Fellow Squawkers, a recent career upgrade has demanded much of my time - hence my temporary absence from FlightAware. With the aforementioned complete now, I’m happy to be back in the writer’s saddle, covering aviation topics intended to provide perspective from my view as an airline pilot.
The gradual onset of airline pilot retirements and subtle signs of industry prosperity have allowed me to transition from my captain seat at a regional airline to the first officer seat at a major airline. A promotion, yes - but peculiar that trading the coveted role as captain for that of a second-in-command first officer be considered as such. It’s just one of the many intricacies along the path in a pilot’s career, a journey for many that begins the first time they see an airplane flying overhead.
For me, this journey began at the age of four. I remember my first flight, peering out the window and gazing across the wing of a Boeing 727 in amazement. What I now know to be flaps and ailerons, at the time didn’t matter. What mattered then was seeing these devices in motion, knowing that the pilots up front were controlling them. It was a single moment in my distant past that created an enduring inspiration, and this for me set the wheels in motion.

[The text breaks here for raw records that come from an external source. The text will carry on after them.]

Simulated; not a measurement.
{"formula": "Rb3MgCd2Cl9", "space_group": "P-3m1", "property": "refractive index and optical absorption", "method": {"name": "r²SCAN+rVV10 by independent particles, moved to HSE06's gap, without excitons, local fields, phonons or spin–orbit coupling", "program": "dft", "known_error": "In our tests on 54 crystals with direct gaps over 1.2 eV, it missed the refractive index measured below the gap by 3% on average, while Abbe numbers were about a quarter too high, and absorption near the edge was often only half the measured."}, "notes": ["The onsets rest on HSE06's gap, which is too narrow in such halides, and leave out excitons, which lower a real edge and so take back part of that error. In our tests on five, that gap lay from 1.5 eV under the measured edge of absorption to 0.3 above it.", "The remaining notes are on the crystal's structure and ground state.", "The gap of a halide in r²SCAN+rVV10 is typically 25 to 35% too narrow, by our tests."], "structure": {"cell": {"a": 7.222, "c": 8.851}, "sites": [["Rb", "1a", 0, 0, 0], ["Rb", "2d", "1/3", "2/3", 0.3315], ["Mg", "1b", 0, 0, 0.5], ["Cd", "2d", "1/3", "2/3", 0.8265], ["Cl", "3e", 0.5, 0, 0], ["Cl", "6i", 0.1624, 0.8376, 0.6613]], "relaxed_in": "r²SCAN+rVV10", "starting_structure": "a calculated one from the Alexandria database"}, "values": {"refractive_index_at_long_wavelengths": 1.73, "electronic_permittivity": 2.98, "refractive_index_at_589_nm": 1.75, "birefringence_at_long_wavelengths": 0.0, "birefringence_at_589_nm": 0.001, "abbe_number": 38, "onset_of_direct_absorption_at_1_per_μm_eV": 4.55, "onset_above_band_gap_eV": 0.41, "onset_of_direct_absorption_at_10_per_μm_eV": 6.63, "direct_absorption_at_589_nm_per_μm": 0, "efficiency_of_an_ideal_solar_cell_0.5_μm_thick_by_direct_absorption_percent": 0.0}, "ground_state": {"method": "r²SCAN+rVV10", "program": "dft", "energy_above_hull_meV_per_atom": 18, "magnetic_order": "none"}, "notes_on_the_results": {"notes": ["Every transition is moved up by 0.72 eV, which makes the least direct gap 4.17 eV, as in HSE06. The band gap in HSE06 is 4.14 eV, and without phonons nothing is absorbed between the two.", "The transition across r²SCAN+rVV10's least direct gap, at Γ, is weak: its Kane energy 2|p|²/m is 0.13 eV, as a mean over polarisations (0.19 across c and 0.00 along c). That is summed over the 2 transitions within about 0.03 eV of the lowest. The first transition at that point whose mean Kane energy is 1 eV or more lies 0.36 eV higher.", "Direct absorption that is under 1 per μm, but can still matter in a thick piece, begins at the least direct gap of 4.17 eV.", "The polarisations' onsets lie close together: their spread, from where one reaches 1 per μm to where all do, is 0.02 eV.", "Up to 11 eV, the mean ε₂, smoothed by 0.1 eV, has peaks of 3.4 at 8.4 eV and 4.1 at 10.3 eV."]}, "run_times": {"this_property": ["HSE06 single point with band energies (15 atoms, 18 k-points, bands at 2 k-points): 34 s on 16 vCPUs (Intel Xeon).", "r²SCAN+rVV10 single point with independent-particle optics (15 atoms, 4×4×4 k-mesh, 142 bands, k·p interpolation between the k-points): 1.7 min on 4 vCPUs (Intel Xeon).", "r²SCAN+rVV10 single point with independent-particle optics (15 atoms, 4×4×4 k-mesh, 1 k-point for the optics, 32 empty bands): 45 s on 4 vCPUs (Intel Xeon).", "Together these used 19 vCPU-minutes."]}}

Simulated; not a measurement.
{"formula": "KZnF3", "space_group": "Pm-3m", "property": "the elastic constants, and the bulk, shear and Young's moduli", "method": {"name": "small strains, starting from the crystal as relaxed in vdW-DF3-opt2", "program": "VASP 6.6.1", "run_in": "vdW-DF3-opt2", "as_run": ["VASP strained the relaxed crystal, in vdW-DF3-opt2."], "in_general": "The cell is strained slightly along each independent direction, its atoms are relaxed, and the elastic constants are read from the stresses, in the ground state's own method and magnetic order. The moduli are Hill's means for a dense polycrystal at 0 K. They say how a perfect crystal gives at first, and nothing of when it yields or breaks. Our DFT code, VASP or ABINIT gives the forces and stresses, and our own scripts fit the constants to them. Outside our DFT code they also relax the atoms, and they correct VASP's stress for its cutoff."}, "notes": ["VASP strained the relaxed crystal, in vdW-DF3-opt2."], "values": {"bulk_modulus_in_GPa": 79, "shear_modulus_in_GPa": 37, "Young's_modulus_in_GPa": 96}, "structure": {"cell": {"a": 4.067}, "sites": [["K", "1a", 0, 0, 0], ["Zn", "1b", 0.5, 0.5, 0.5], ["F", "3c", 0, 0.5, 0.5]], "relaxed_in": "vdW-DF3-opt2", "starting_structure": "a measured one from the Crystallography Open Database"}, "notes_on_the_results": {"notes": ["Elastic constants in GPa (atoms relaxed under strains of about 1%): C₁₁ = 136, C₁₂ = 51.1, C₄₄ = 33.9.", "A polycrystal, by Hill's mean: bulk modulus 79.3 GPa, shear modulus 37.0 GPa, Young's modulus 96.1 GPa, Poisson's ratio 0.30."]}, "run_times": {"this_calculation": ["The learned potential PET-OMat, finite-difference Hessian to precondition DFT's relaxation, 2 runs (5 atoms): 1 s each on 4 vCPUs (AMD EPYC).", "VASP, vdW-DF3-opt2 relaxation in a fixed cell for the elastic constants, 2 runs (5 atoms, 256 k-points, 1 step): 29 to 31 s each on 16 vCPUs (AMD EPYC).", "Together these used 16 vCPU-minutes."]}}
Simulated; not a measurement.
{"formula": "YMg5Pd2", "space_group": "Immm", "property": "plasma frequency and Fermi velocity", "method": {"name": "r²SCAN", "program": "The DFT code and BoltzTraP2 26.3.1", "known_error": "In our tests on 28 metals, its plasma frequencies missed the measured ones by 13% in the median and were mostly too high, most of all in the magnets Fe and FeSn, at 1.7 and 2.6 times the measured."}, "notes": ["BoltzTraP2 interpolated the bands from 1362 irreducible k-points. The sums over the Fermi surface are at 300 K, without spin–orbit coupling. The plasma frequency is Drude's, unscreened. All electrons are taken to have one mean free path λ, which isn't calculated. Correlations that make electrons heavier are left out."], "structure": {"cell": {"a": 4.125, "b": 8.294, "c": 9.848}, "sites": [["Y", "2a", 0, 0, 0], ["Mg", "2d", 0.5, 0, 0.5], ["Mg", "8l", 0, 0.1848, 0.3392], ["Pd", "4j", 0.5, 0, 0.2257]], "relaxed_in": "r²SCAN", "starting_structure": "a calculated one from the Alexandria database"}, "values": {"plasma_frequency_eV": 5.3, "rms_fermi_velocity_1e5_m_per_s": 6.92, "resistivity_times_mean_free_path_1e-16_ohm_m2": 12.8, "lowest_plasma_frequency_eV": 4.98, "highest_plasma_frequency_eV": 5.58, "resistivity_times_mean_free_path_along_best_axis_1e-16_ohm_m2": 11.1, "resistivity_times_mean_free_path_along_worst_axis_1e-16_ohm_m2": 15.0}, "ground_state": {"method": "r²SCAN", "program": "dft", "energy_above_hull_meV_per_atom": 48, "magnetic_order": "none"}, "notes_on_the_results": {"notes": ["The plasma frequency is 5.58 eV along a, 5.33 along c and 4.98 along b, with a root mean square of 5.30. On their own k-mesh, these sums have 0.47 states per eV and atom at the Fermi level.", "The resistivity times λ is 11.1 × 10⁻¹⁶ Ω m² along a, 12.9 along c and 15.0 along b, with a harmonic mean of 12.8."]}, "run_times": {"this_property": ["r²SCAN single point with band energies (8 atoms, 288 k-points, bands at 98 k-points): 19 s on 4 vCPUs (AMD EPYC).", "r²SCAN single point with band energies, 6 runs (8 atoms, 288 k-points): from 9 s (bands at 192 k-points) to 43 s (bands at 1,362 k-points) on 16 vCPUs, summing to 1.7 min.", "BoltzTraP2, band interpolation and Boltzmann transport, 4 runs (8 atoms, 6 bands): from 8 s (192 irreducible k-points) to 14 s (1,362 irreducible k-points) on 4 vCPUs (AMD EPYC), summing to 39 s.", "Together these used 31 vCPU-minutes."]}}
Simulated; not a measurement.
{"formula": "TiCrC", "space_group": "P-62m", "property": "magnetocrystalline anisotropy and orbital moments", "method": {"name": "r²SCAN with spin–orbit coupling, by second variation with a local stand-in for r²SCAN's exchange–correlation kernel in the spins' response", "program": "dft", "known_error": "On 20 ferromagnetic metals in our tests, given their measured structures and orders, it had the measured easy direction for 15 and the anisotropy constant within a factor of two for 10, but another order can reverse its sign."}, "notes": ["Orbital moments are means over a site's atoms, within atomic spheres, in second variation, and positive where parallel to the atom's spin.", "The finest k-mesh has 4,704 points, with 62 empty bands and a smearing of 0.1 eV.", "The anisotropy is for 0 K, and includes the dipolar energy. We haven't tested the orbital moments against measurements.", "An element's sites are numbered as they come in the structure.", "The remaining notes are on the crystal's structure and ground state.", "r²SCAN can give a metal moments that are too large, or that the real one lacks, and can choose the wrong order."], "values": {"anisotropy_constant_MJ_per_m3": -0.68, "anisotropy_energy_meV_per_magnetic_atom": -0.13, "easy_plane_at_right_angles_to": "c", "direction_is_clear_of_the_k_point_error": true, "field_that_turns_it_out_of_the_plane_T": 3.5, "spin_magnetisation_T": 0.49, "orbital_moments_μB": {"spins along c": {"Ti": -0.003, "Cr": -0.005}, "spins along a": {"Ti": -0.002, "Cr": -0.008}}}, "structure": {"cell": {"a": 5.886, "c": 3.047}, "sites": [["Ti", "3f", 0.4095, 0, 0], ["Cr", "3g", 0.7516, 0, 0.5], ["C", "1a", 0, 0, 0], ["C", "2d", "1/3", "2/3", 0.5]], "relaxed_in": "r²SCAN", "starting_structure": "a guess, made by putting other elements into a known structure and scaling its cell"}, "ground_state": {"method": "r²SCAN", "program": "dft", "energy_above_hull_meV_per_atom": 300, "magnetic_order": "ferromagnetic"}, "notes_on_the_results": {"notes": ["Spin–orbit coupling is added to the collinear state by second variation. In r²SCAN the spin moments within atomic spheres are Ti −0.22, Cr 1.37, C1 −0.12 μB.", "The spins lie in the plane at right angles to c. Along c they cost 0.130 meV per magnetic atom more, so K = −0.68 MJ/m³.", "In meV per magnetic atom, the energy along a less that along c is made of −0.127 from spin–orbit coupling in second variation and −0.003 from the dipolar fields of every atom's moment (without a sample's shape). Half the change in each element's spin–orbit energy is Ti −0.010, Cr −0.116, C +0.000. That splits what two elements cause together equally between them, and would add up to the first part if second order were exact.", "As a magnet it has no easy axis, and so no magnetic hardness."]}, "run_times": {"this_property": ["r²SCAN single point with force-theorem magnetic anisotropy (9 atoms, 588 k-points, spin-polarised): 64 s on 4 vCPUs (AMD EPYC).", "r²SCAN single point with force-theorem magnetic anisotropy (9 atoms, 588 k-points, 4,704-point k-mesh for the non-self-consistent bands, spin-polarised): 1.7 min on 16 vCPUs (AMD EPYC).", "pymatgen, Ewald sums of magnetic dipoles: 2 s on 4 vCPUs (AMD EPYC).", "Together these used 32 vCPU-minutes."]}}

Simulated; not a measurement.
{"formula": "IrSn", "space_group": "P6/mmm", "property": "plasma frequency and Fermi velocity", "method": {"name": "r²SCAN", "program": "The DFT code and BoltzTraP2 26.3.1", "known_error": "In our tests on 28 metals, its plasma frequencies missed the measured ones by 13% in the median and were mostly too high, most of all in the magnets Fe and FeSn, at 1.7 and 2.6 times the measured."}, "notes": ["BoltzTraP2 interpolated the bands from 363 irreducible k-points. The sums over the Fermi surface are at 300 K, without spin–orbit coupling. The plasma frequency is Drude's, unscreened. All electrons are taken to have one mean free path λ, which isn't calculated. Correlations that make electrons heavier are left out."], "caution": "Some of these results are doubtful; see the notes after them.", "structure": {"cell": {"a": 5.62, "c": 4.342}, "sites": [["Ir", "3f", 0.5, 0, 0], ["Sn", "1a", 0, 0, 0], ["Sn", "2d", "1/3", "2/3", 0.5]], "relaxed_in": "r²SCAN", "starting_structure": "a guess, made by putting other elements into another crystal's structure, and relaxing or resizing it with learned potentials"}, "values": {"plasma_frequency_eV": 5.67, "rms_fermi_velocity_1e5_m_per_s": 9.69, "resistivity_times_mean_free_path_1e-16_ohm_m2": 15.3, "lowest_plasma_frequency_eV": 2.58, "highest_plasma_frequency_eV": 9.11, "resistivity_times_mean_free_path_along_best_axis_1e-16_ohm_m2": 6.21, "resistivity_times_mean_free_path_along_worst_axis_1e-16_ohm_m2": 56.5}, "ground_state": {"method": "r²SCAN", "program": "dft", "energy_above_hull_meV_per_atom": 78, "magnetic_order": "none"}, "notes_on_the_results": {"notes": ["The plasma frequency is 2.58 eV in the ab plane and 9.11 along c, with a root mean square of 5.67. On their own k-mesh, these sums have 0.26 states per eV and atom at the Fermi level.", "The resistivity times λ is 56.5 × 10⁻¹⁶ Ω m² in the ab plane and 6.21 along c, with a harmonic mean of 15.3.", "Its free electrons move almost only along one direction. Such a metal often opens a gap by a Peierls distortion, which needs a larger cell or less symmetry than the relaxation allows.", "The remaining notes are on the crystal's structure and ground state.", "The crystal lies 78 meV per atom above another structure of this formula, a measured one (COD 1522618) in space group P6_3/mmc."]}, "run_times": {"this_property": ["r²SCAN single point with band energies, 2 runs (6 atoms, 441 k-points): 10 s (bands at 72 k-points) and 12 s (bands at 152 k-points) on 4 vCPUs (Intel Xeon).", "r²SCAN single point with band energies, 3 runs (6 atoms, 441 k-points): from 5 s (bands at 363 k-points) to 17 s (bands at 320 k-points) on 16 vCPUs, summing to 31 s.", "BoltzTraP2, band interpolation and Boltzmann transport, 3 runs (6 atoms, 5 bands): from 7 s (72 irreducible k-points) to 7 s (363 irreducible k-points) on 4 vCPUs (AMD EPYC), summing to 21 s.", "Together these used 11 vCPU-minutes."]}}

The pursuit of becoming a professional pilot revolves around the attainment of multiple qualifications. Accumulating the necessary experience is a daunting task, but immediate hands-on exposure from the onset of training is a big motivator. Something as simple as sharing the radio waves with a passenger jet during my private pilot training course, the initial training hurdle, provided a tangible moment of great inspiration. Earning a private pilot license, as with any level of pilot certification, involves both flight and ground school training that culminates with a final flight test called a checkride. During the checkride, an FAA representative tests a pilot candidate against a standard of pass/fail flying maneuvers, simulated emergency scenarios, and knowledge benchmarks that must be met or exceeded to earn certification. Routine evaluation and testing is a reality that all pilots must grow accustomed to throughout training and beyond as a professional aviator.
At a steady pace, alongside earning a bachelor’s degree in aeronautics, I had earned the qualifications necessary to fly with sole reference to instrumentation (IFR) as well as multi-engine and other complex propeller aircraft endorsements. After the FAA signed off on my commercial pilot certificate, allowing me to fly for hire, I quickly pursued and earned a flight instructor rating. Teaching others to fly is a rewarding experience (with modest pay) and it’s the most common way aspiring professional pilots accrue the bulk of their flight hours necessary to interview for an airline or corporate flying job. After instructing for a year, I had built 1,000 total flight hours – a common threshold for consideration with the airlines.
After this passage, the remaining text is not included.